Now, the onus is on the construction insurance industry to ensure a profitable and sustainable future following several years of heavy losses. But how can this be achieved?
Sustainability doesn’t come cheap
Prior to 2019, the construction insurance industry was enjoying a soft market described by some as the longest ‘in living memory’. Premiums were low, capacity was high and the market was highly competitive – a state of affairs that, due to the longevity of the soft market, came to be taken for granted. Generous premiums, policy extensions and wide policy wordings became the norm – but when the cost of claims began to rise, many insurers took heavy losses because the premiums they were charging were not sufficient to keep up with fluctuations in the market. Insurers responded by pulling out of markets, reducing capacity and raising premiums. Many insureds found themselves facing lengthy renewal processes, restricted terms and soaring rates.
This increase in claims in recent years can be attributed to a wide range of factors, from an increase in climate change-induced natural catastrophes to a trend towards higher-value, complex projects (and therefore higher losses).
The first step to breaking the cycle and creating a sustainable and profitable construction insurance industry is to ensure the premiums we are charging now can stand the test of time and withstand fluctuating market conditions.
Education is key
According to the construction insurance team at AXIS Capital, one of the main ways we can achieve this goal is by ensuring that underwriters and brokers have the training and education they need to fully understand how the decisions they make today could have an impact on the bottom line well into the future.
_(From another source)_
Simulation summary

When an ordered monolayer of the alkyne C6H10 (R-C≡CH → RCC* + ½ H2, R = butyl) on bare Cu(100) substrate (3.94 molecules/nm², 1 per cell) is calculated with r2SCAN+rVV10 on rev-vdW-DF2 geometries (remark: not checked against measurements), the per-molecule reaction energy ΔEr (from the uncoated surface and gaseous reactant, ΔEr < 0 favorable) is -1.69 eV and the φ (uncoated substrate) is 4.69 eV.

When an ordered monolayer of the aminosilane C10H17NSi (O-H* + R-SiMe2(NMe2) → O-SiMe2R* + HNMe2, R = phenyl) on OH-terminated α-Al2O3(0001) with a bridging OH density of 15.3 nm⁻² (2.56 molecules/nm², 2 per cell) is calculated with rev-vdW-DF2 (remark: not checked against measurements), the per-molecule reaction energy ΔEr (from the uncoated surface and gaseous reactant, ΔEr < 0 favorable) is -0.36 eV and the energy change per unit area on reaction of the gas with the uncoated surface (negative if energy is released) is -0.9 eV/nm².

When an ordered monolayer of the thiol C4H10S (R-SH → RS* + ½ H2, R = butyl) on bare Mo(110) substrate (4.09 molecules/nm², 2 per cell) is calculated with rev-vdW-DF2 (remark: not checked against measurements), the per-molecule reaction energy ΔEr (from the uncoated surface and gaseous reactant, ΔEr < 0 favorable) is -2.75 eV, the energy change per unit area on reaction of the gas with the uncoated surface (negative if energy is released) is -11.2 eV/nm² and the φ (uncoated substrate) is 4.84 eV.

In an article in Insurance Business Mag, Steve Cross, unit head of construction at AXIS Capital, said: “I think a lot of underwriters now are taught to underwrite very well and there are some really good underwriters out in the market. But I think what has been lost is an understanding of how the money flows through the business, and the implications of some of the decisions that are made at the start of a project and how they manifest over the life of the project and can impact the results [years later].
In another article, he commented: “As seasoned members of the market, it’s our job to teach the new talent about how simple things like them agreeing to free extensions now could mean that in four years we won’t get an extra bit of premium that we are entitled to, which could put our underwriting year as a loss.”
Benefits of a sustainable insurance market
As we have explored, the future sustainability and profitability of the construction insurance market depends on a balanced understanding of clients’ needs and risk profiles, both now and in the future. Communicating this to clients, who as a result face higher premiums and restricted coverage after years of enjoying cheap deals, is no mean feat – but insureds are precisely the ones who suffer most in an unsustainable insurance market.
Ultimately, the benefit of sustainable premiums and coverage (aside from ensuring ongoing profitability for the insurance industry) is that clients won’t be facing soaring costs, lengthy renewal procedures and difficulty finding cover that meets their needs.